Saturday, November 3, 2012

Debunking Five Top Fundraising Myths

When it comes to fundraising, it can be hard to sort out fact from fiction. And these surprisingly self-sustaining and false assumptions can act as a barrier to effective fundraising for nonprofit boards and staff. So here are five common myths - and why they are incorrect:

  • Myth: The best way to raise money is to write grants.
  • Fact: Only 14% of charitable dollars comes from grants. And in our current economic climate, grants from foundations and government agencies have experienced the most profound decreases. The vast majority of donations (73%) comes from individuals. If you include bequests in this amount, the total goes up to 80%.
  • Myth: The easiest way to fund your nonprofit is to organize a fundraising event.
  • Fact: On average, for every dollar you raise through an event, you will have spent $1.30 - especially if you count all your staff and volunteer time. Fundraisers can be a great way to increase public awareness about your work, engage board members in fundraising, identify new donors, and build relationships with current donors.

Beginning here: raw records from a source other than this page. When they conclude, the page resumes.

Cl3KNi (Pm-3m, #221) (in the KHgCl3 lattice) was studied in HSE03, where its largest local magnetic moment (spin contribution) equals 1.782 μ_B.

BrCe2ClSe2 (P-4m2, #115) was studied in OFR2, where its volume equals 24.7 A^3/atom.

Within MACE-MPA-0 (machine-learned potential), CoIrZr2 (R-3m, #166) (shear strain of +1.5% between the [110] and [001] directions) is found to have a strain energy Es of 0.525 meV atom⁻¹ and a tangential stress of 0.644 GPa.

Cu5PtTaTi (Pmm2, #25) (-3.6% biaxial strain parallel to (001), zero out-of-plane strain) was studied in HISS, where its average DOS within approximately ±0.2 eV of the Fermi level equals 0.442 states/eV per atom.

CdHgMg2Te4 (I-4, #82) (+1.5% biaxial strain parallel to (001)) was studied in WC, where its hole effective mass (harmonic mean over directions) equals 0.257 m_e.

Within r2SCAN+rVV10, Cr2N (I4_1/amd, #141) is found to have an average DOS within approximately ±0.2 eV of the Fermi level of 0.968 states/eV per atom and an energy difference ΔE with respect to the P-31m phase of 64.77 meV atom⁻¹.

AlInSe8W2 (Cm, #8) was studied in LAK, where its calculated band-gap energy equals 0.00 eV.

In experiments on unstrained CoSn2 (I4/mcm), the volume is 18.42 Å³/atom (diffraction). CoSn2 (I4/mcm) (+3% uniaxial strain along [100]) was studied in DFT-r2SCAN, where its volume equals 18.4 A^3/atom.

As measured, CdO (Fm-3m) has a volume of 12.95 Å³/atom (diffraction). CdO (Fm-3m, #225) was studied in optPBE-vdW, where its volume equals 13.7 A^3/atom.

Within DFT-PBEsol, Mg2GdAg (I4/mmm) is found to have a transverse elastic wave velocity in the polycrystal of 1.869 km s⁻¹ and a Debye temperature ΘD from the average sound velocity of 224.6 K.

In the lab, HgSe (F-43m) at ambient pressure shows a volume of 28.07 Å³/atom (diffraction). rocksalt HgSe (at 1.5 GPa) was studied in DFT-PBEsol, where its volume equals 22.5 A^3/atom.

Ag2Cu2EuGe4La (C222, #21) was studied in SevenNet-0 (machine-learned potential), where its bulk modulus B0 equals 77 GPa.

Within r2SCAN+SOC, PbTh (R-3m, #166) (remark: doubtful) is found to have an average DOS within approximately ±0.2 eV of the Fermi level of 0.713 states/eV per atom and an avg. Fermi velocity vF of 4.937 10⁵ m/s.

Within r2SCAN-L, As4In5Sb (I4/mmm, #139) (at 2 GPa) is found to have a calculated band-gap energy of 0.00 eV.

Within PBEsol+SOC, Gd2O2Te (I4/mmm) is found to have a largest local magnetic moment (spin contribution) of 6.730 μ_B and a highest atom-resolved orbital moment mL in absolute value of 0.027 μ_B.

Cd7SSe4Te2 (R-3m, #166) was studied in MACE-MPA-0 (machine-learned potential) (remark: without LO-TO splitting), where its highest Γ-point phonon frequency equals 201 1/cm.

Within HISS, CoMnNi2Pd2 (P2/m, #10) (uniaxially strained by +1.5% along [010]) (remark: doubtful: it relaxed to a cell whose proportions differ from the given one's by over 8%) is found to have a net spin moment of 1.52 μB per atom.

Se2Te (C2, #5) was studied in DFT (LDA) (remark: doubtful: it relaxed to a cell whose proportions differ from the given one's by over 8%), where its GH equals 28.80 GPa, its VRH Young's modulus equals 73.17 GPa and its νH equals 0.270.

Within PET-OMat-S (machine-learned potential), Sc4PSeS2 (P2/m) (remark: without LO-TO splitting) is found to have a highest Γ-point phonon frequency of 346 1/cm.

Within MACE-MPA-0 (machine-learned potential), GeSc2Te (P-3m1, #164) is found to have a GH of 31.25 GPa, a VRH Young's modulus of 80.27 GPa, a highest zone-center phonon frequency of the computed cell of 219.6 1/cm, an energy relative to the P63/mmc ordering of 133.9 meV atom⁻¹, a νH of 0.284 and a polycrystalline longitudinal sound velocity of 4.508 km s⁻¹.

Cr3Fe3Ge2 (R32, #155) was studied in PET-OMat-S (machine-learned potential), where its GH equals 80.65 GPa, its VRH Young's modulus equals 208.6 GPa, its C11 equals 269.8 GPa, its C12 equals 112.7 GPa, its C13 equals 123.0 GPa and its C33 equals 256.2 GPa.

Within RPA@r2SCAN, CTaTi2 (P6_3/mmc, #194) (remark: doubtful: it includes the strain energy of another functional's geometry) is found to have a heat of formation of -0.41 eV/atom.

Cd5Hg2STe6 (Cm, #8) (+1.2% biaxial strain parallel to (001)) was studied in GW (G₀W₀@r2SCAN), where its calculated band-gap energy equals 0.95 eV.

Within GAM, Be2CsI5 (C2, #5) is found to have a Debye temperature ΘD from the average sound velocity of 108.7 K.

Within MVS, S5SeTiZr2 (Cm, #8) is found to have an E_onset (α = 10 μm⁻¹) of 1.512 eV, an optical reflectivity at a wavelength of 589 nm of 37.90 %, an optical constant n at 589 nm of 3.656, an extinction coefficient at 589 nm of 1.368, an optical constant n at 193 nm of 2.046 and an extinction coefficient at 193 nm of 1.731.

Co8CuHf3 (R3m, #160) was studied in DFT-r2SCAN, where its net spin moment equals 0.80 μB per atom.

Within DFT (LDA), Ir2MgN6 (Cmmm, #65) (in the MgIr2O6 lattice) is found to have an average DOS within approximately ±0.4 eV of the Fermi level of 0.583 states/eV per atom.

Within vdW-DF2, Ta2IrGe2 (P4/mbm) (remark: doubtful: it includes the strain energy of another functional's geometry) is found to have a heat of formation of 0.21 eV/atom.

Within DFT-r2SCAN, Os4Rh5 (I4/mmm) (on the lattice of Os4Pt5) is found to have a C33 of 423.9 GPa, a C44 of 193.6 GPa, a νH of 0.224, a polycrystalline longitudinal sound velocity of 5.321 km s⁻¹, a transverse elastic wave velocity in the polycrystal of 3.175 km s⁻¹ and a Debye temperature ΘD from the average sound velocity of 426.7 K.

In experiments on O2Si (P41212), the volume is 14.36 Å³/atom (301 K, diffraction). Within WC, low cristobalite (O2Si) is found to have a volume of 14.9 A^3/atom.

Mn3Ru7 (P3m1, #156) was studied in DFT-PBEsol, where its calculated band-gap energy equals 0.00 eV.

BaBe2F8Na2 (R-3m, #166) was studied in PBE0, where its calculated band-gap energy equals 9.88 eV.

But they are massively labor-intensive, making them one of the least efficient ways to raise actual dollars.
  • Myth: There's a shortage of money for nonprofits.
  • Fact: Americans historically have been very generous. Indeed, 65% donate to one or more nonprofit causes, and the average amount donated per family per year is a surprising $2,213. Total charitable giving for 2011 was $347 billion (a 7.5% increase over 2010).
  • Myth: There is so much competition for donor dollars that people won't give.
  • Fact: Board members and staff often believe that with so many nonprofits asking all the time they cannot possibly compete. Yet statistics show that the average American contributes to 5-15 organizations annually. Raising money for your cause is not a competition. If you do your work well and make your case effectively, those who care will donate to your agency.
  • Myth: In a bad economy, people stop giving.
  • Fact: History shows that even during deep recessions, Americans have continued to give. This current recession rates as one of our worst, and charitable giving has indeed been affected, but it is beginning to bounce back. There are certainly individuals who have cut back completely, and donors are definitely prioritizing as well as looking more carefully at the impact of their gifts. Yet, overall, Americans have not stopped making charitable contributions since the economy crashed in 2008.

Don't let false assumptions get in the way of raising the money you need to do your nonprofit work. Understanding the real facts about charitable giving is an important first step toward getting your board and staff motivated as you embark on this season's fundraising campaigns.